** EXCERPT follows **

DEV Community

Nehemiah
Nehemiah

Posted on • Edited on

ObserveX: Building a Centralized Observability Platform for Modern Infrastructure

How We Built ObserveX: A Unified Monitoring and Reliability Platform for Production System
Introduction
Most teams start monitoring the wrong way. They install a tool, set a threshold on CPU, and call it observability. When something breaks at 2am, they get paged for a CPU spike that resolved itself, miss the actual error rate climbing quietly for six hours, and spend the incident staring at graphs that don't tell them what the user experienced.
This post documents how we built ObserveX — a production-grade observability and reliability platform built entirely on bare metal, no managed services, no black boxes. Every binary installed by hand. Every config file version-controlled. Every alert backed by a runbook.
By the end of this post you will understand not just what we built, but why each decision was made — from why we chose open source over managed alternatives, to the arithmetic behind burn rate alerting, to what DORA metrics actually tell you about your engineering organisation.
Architecture Overview


ObserveX runs across two servers.
The App Server runs the application being monitored: a service instrumented with OpenTelemetry, a Node Exporter exposing system metrics, and an OTel Collector acting as a local agent that ships logs and traces across the network.
The Observability Server runs the entire LGTM stack: Loki for logs, Grafana for visualisation, Tempo for traces, and Prometheus for metrics — plus Alertmanager for alert routing and Blackbox Exporter for probing the app from the outside.
Every component runs as a systemd service. No Docker. No Kubernetes. No abstraction layers between you and the process. When something breaks, you know exactly where to look.
Why the LGTM Stack Over Managed Alternatives
The first question anyone asks is: why not just use Datadog, New Relic, or Grafana Cloud?
The honest answer is that managed alternatives are excellent products. But they come with tradeoffs that matter depending on your context.
Cost at scale: Managed observability is priced per host, per metric, or per log line ingested. At small scale the cost is trivial. As your infrastructure grows, the bill grows with it — often faster than the infrastructure itself. With the LGTM stack, the cost is the server running it. That's it.

** End of EXCERPT **

# [EXERCISE INSTRUCTIONS]
Please list the tools that the ObserveX post names as making up the LGTM stack, and give what each one is for.

** DATASET RECORDS follows **

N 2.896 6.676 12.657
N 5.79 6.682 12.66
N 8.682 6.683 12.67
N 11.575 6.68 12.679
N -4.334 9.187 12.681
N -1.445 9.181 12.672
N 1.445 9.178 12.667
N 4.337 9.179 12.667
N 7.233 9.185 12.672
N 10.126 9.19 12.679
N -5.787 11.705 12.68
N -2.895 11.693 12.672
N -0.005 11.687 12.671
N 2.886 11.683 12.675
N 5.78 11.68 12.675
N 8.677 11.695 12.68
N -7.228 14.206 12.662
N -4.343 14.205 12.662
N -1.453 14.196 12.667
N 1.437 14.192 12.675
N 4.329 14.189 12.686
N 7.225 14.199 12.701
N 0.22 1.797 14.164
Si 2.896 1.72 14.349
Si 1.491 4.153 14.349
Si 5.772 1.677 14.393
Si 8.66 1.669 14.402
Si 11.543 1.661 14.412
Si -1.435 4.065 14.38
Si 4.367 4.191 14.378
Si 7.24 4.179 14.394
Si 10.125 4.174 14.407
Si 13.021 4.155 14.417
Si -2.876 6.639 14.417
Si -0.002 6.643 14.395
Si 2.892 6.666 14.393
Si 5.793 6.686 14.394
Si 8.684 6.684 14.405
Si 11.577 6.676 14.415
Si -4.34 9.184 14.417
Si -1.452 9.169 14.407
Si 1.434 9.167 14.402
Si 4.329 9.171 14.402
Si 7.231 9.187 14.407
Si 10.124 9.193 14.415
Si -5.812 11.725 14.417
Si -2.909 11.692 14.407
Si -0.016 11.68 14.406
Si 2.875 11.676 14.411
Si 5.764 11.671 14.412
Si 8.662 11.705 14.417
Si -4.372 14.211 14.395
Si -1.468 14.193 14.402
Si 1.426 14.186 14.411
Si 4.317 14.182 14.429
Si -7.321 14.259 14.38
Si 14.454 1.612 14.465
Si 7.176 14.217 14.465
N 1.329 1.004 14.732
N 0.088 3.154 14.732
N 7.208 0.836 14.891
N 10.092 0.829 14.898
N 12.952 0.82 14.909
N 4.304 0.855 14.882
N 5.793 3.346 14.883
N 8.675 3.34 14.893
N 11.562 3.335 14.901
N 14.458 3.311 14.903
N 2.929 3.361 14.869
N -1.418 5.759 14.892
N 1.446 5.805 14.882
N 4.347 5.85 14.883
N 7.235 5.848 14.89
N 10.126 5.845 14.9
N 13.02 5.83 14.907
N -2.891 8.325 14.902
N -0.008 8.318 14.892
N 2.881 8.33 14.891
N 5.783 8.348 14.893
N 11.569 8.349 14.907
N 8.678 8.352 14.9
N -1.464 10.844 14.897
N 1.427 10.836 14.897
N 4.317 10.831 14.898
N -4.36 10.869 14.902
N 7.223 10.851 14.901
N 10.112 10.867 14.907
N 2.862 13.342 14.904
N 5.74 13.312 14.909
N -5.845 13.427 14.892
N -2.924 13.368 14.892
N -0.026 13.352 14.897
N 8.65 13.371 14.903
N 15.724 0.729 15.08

** End of DATASET RECORDS **
** DATASET RECORDS follows **

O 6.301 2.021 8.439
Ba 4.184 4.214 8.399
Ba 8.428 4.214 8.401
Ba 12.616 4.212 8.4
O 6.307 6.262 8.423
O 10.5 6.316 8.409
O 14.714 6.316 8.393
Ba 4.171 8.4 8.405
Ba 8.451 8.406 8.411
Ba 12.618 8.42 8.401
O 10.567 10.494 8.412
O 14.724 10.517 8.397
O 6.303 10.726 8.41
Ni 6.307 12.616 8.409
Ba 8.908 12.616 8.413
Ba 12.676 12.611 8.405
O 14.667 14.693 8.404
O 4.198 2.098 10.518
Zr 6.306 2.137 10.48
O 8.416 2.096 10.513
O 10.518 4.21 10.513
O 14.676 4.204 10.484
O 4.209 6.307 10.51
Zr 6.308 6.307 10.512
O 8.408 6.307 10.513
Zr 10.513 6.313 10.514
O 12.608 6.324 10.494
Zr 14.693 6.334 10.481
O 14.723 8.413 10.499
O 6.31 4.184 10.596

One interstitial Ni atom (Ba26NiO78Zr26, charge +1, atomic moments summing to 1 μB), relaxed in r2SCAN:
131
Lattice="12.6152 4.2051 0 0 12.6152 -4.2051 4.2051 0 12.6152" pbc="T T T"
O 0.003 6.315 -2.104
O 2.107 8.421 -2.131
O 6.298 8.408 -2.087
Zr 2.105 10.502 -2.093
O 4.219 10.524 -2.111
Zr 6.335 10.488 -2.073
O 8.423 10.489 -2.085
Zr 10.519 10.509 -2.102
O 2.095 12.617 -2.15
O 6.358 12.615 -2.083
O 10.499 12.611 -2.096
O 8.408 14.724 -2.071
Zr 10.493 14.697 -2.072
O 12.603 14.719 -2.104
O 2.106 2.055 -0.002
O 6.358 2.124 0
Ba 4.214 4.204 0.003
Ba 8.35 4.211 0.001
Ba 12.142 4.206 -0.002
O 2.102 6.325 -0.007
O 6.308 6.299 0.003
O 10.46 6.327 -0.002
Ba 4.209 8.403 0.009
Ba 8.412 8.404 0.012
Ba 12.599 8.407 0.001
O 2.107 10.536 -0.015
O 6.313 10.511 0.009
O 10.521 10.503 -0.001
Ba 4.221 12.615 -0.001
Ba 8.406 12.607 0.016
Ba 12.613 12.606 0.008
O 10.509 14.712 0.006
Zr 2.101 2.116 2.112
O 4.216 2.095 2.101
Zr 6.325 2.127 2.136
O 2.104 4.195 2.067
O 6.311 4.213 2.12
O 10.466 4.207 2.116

** End of DATASET RECORDS **

# [ANSWER TO THIS TASK]
- Loki: logs
- Grafana: visualisation
- Tempo: traces
- Prometheus: metrics